Author: Anita's Table Talk


  • 1 cup brown rice/wild rice mixture
  • 1/2 teaspoon salt
  • 3 green onions both white and green parts, finely chopped
  • 1/3 cup coarsely chopped red bell pepper
  • 3/4 cup frozen green peas defrosted
  • 1 6 oz jar drained marinated artichoke hearts, coarsely chopped (reserve the marinade)
  • 1 cup cherry or grape tomatoes sliced in half
  • 1/4 cup toasted silvered almonds


  • 2/3 cup extra-virgin olive oil
  • 1/4 cup rice vinegar
  • reserved marinade from artichoke hearts jar
  • 1/4 cup freshly grated Parmesan cheese
  • 1 1/2 teaspoons sugar
  • 1/4 teaspoon ground white pepper
  • 1/4 teaspoon dry mustard
  • 1/8 teaspoon paprika
  • 1 clove minced garlic
  • 1 teaspoon salt


For the Rice

  • PLACE 2 cups of water and ½ teaspoon of salt into a 1-quart pot with a lid. BRING to a boil.
  • ADD the 1 cup brown rice/wild rice mixture and STIR well.
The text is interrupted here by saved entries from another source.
Computed values

| Crystal | Case | Functional | Remark | Initial-state In 1s core-level binding energy shift relative to the In average in the defect-free film [eV] | Initial-state contribution to the In 1s binding energy shift, referenced to the same atom with no defect present [eV] |
|---|---|---|---|---|---|
| InGaZnO<sub>4</sub> quenched into the amorphous state at 270 K ps⁻¹ | In atom (bonded to 5 O; 3.87 Å from the defect) at an O vacancy holding one H (charge +1; as H on metal; the missing O was bonded to 2 In and 1 Ga; nearest metals Ga at 1.9 Å, In at 2.3 Å, In at 2.6 Å, Zn at 2.8 Å and In at 3.1 Å) | r2SCAN | not checked against measurements; a learned potential made the glass; without the cell's charged background, about 0.2 eV higher per unit of positive charge; with the core hole its sign may differ | 0.18 | 0.19 |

DFT results

trigonal In₂Zn₂MgSr (P3̄m1); HSE06; softest optical mode frequency at q = 0 (negative if unstable) 33.36 1/cm
tetragonal Ir₃MoTa₄ (I4/mmm); PET-OMat-S (machine-learned potential); softest optical mode frequency at q = 0 (negative if unstable) -86.21 1/cm
monoclinic C₂₈H₁₆S₂ (P2₁/c), at 6 gigapascals; HSE06+D3(BJ) (remark: doubtful: the cell isn't fully relaxed); softest optical mode frequency at q = 0 (negative if unstable) 37.46 1/cm
monoclinic In₂Ba₃Ge₄ (C2/m); PET-OMAD-S (machine-learned potential); softest optical mode frequency at q = 0 (negative if unstable) 50.43 1/cm
Mo7Co6 (R-3m); MACE-MPA-0 (machine-learned potential); softest optical mode frequency at q = 0 (negative if unstable) 81.82 1/cm
monoclinic Pd₂CoMn (C2/m); PET-OMat-S (machine-learned potential); softest optical mode frequency at q = 0 (negative if unstable) 94.35 1/cm
tetragonal In₂FeS₄ (I4̄); PET-OMat-S (machine-learned potential); softest optical mode frequency at q = 0 (negative if unstable) 79.96 1/cm
monoclinic Ni₄PtCo₃ (Cm); PET-OMat-S (machine-learned potential); softest optical mode frequency at q = 0 (negative if unstable) 85.33 1/cm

REDUCE heat to low, cover, and simmer until tender, around 30 minutes. DRAIN any excess liquid from the rice.

For the Dressing

  • COMBINE oil, vinegar, reserved marinade, Parmesan cheese, sugar, white pepper, dry mustard, paprika, garlic and salt in a jar with a tight-fitting lid. SHAKE well to combine (or whisk ingredients together in a medium-size bowl).

For the Salad

  • In a large bowl, COMBINE cooked brown rice, green onion, red pepper, peas, artichoke hearts, and tomatoes. ADD half of the dressing. STIR until well combined.
  • Either SERVE at room temperature or COVER and CHILL for later use. STIR in additional dressing before serving.
  • STIR in toasted slivered almonds before serving.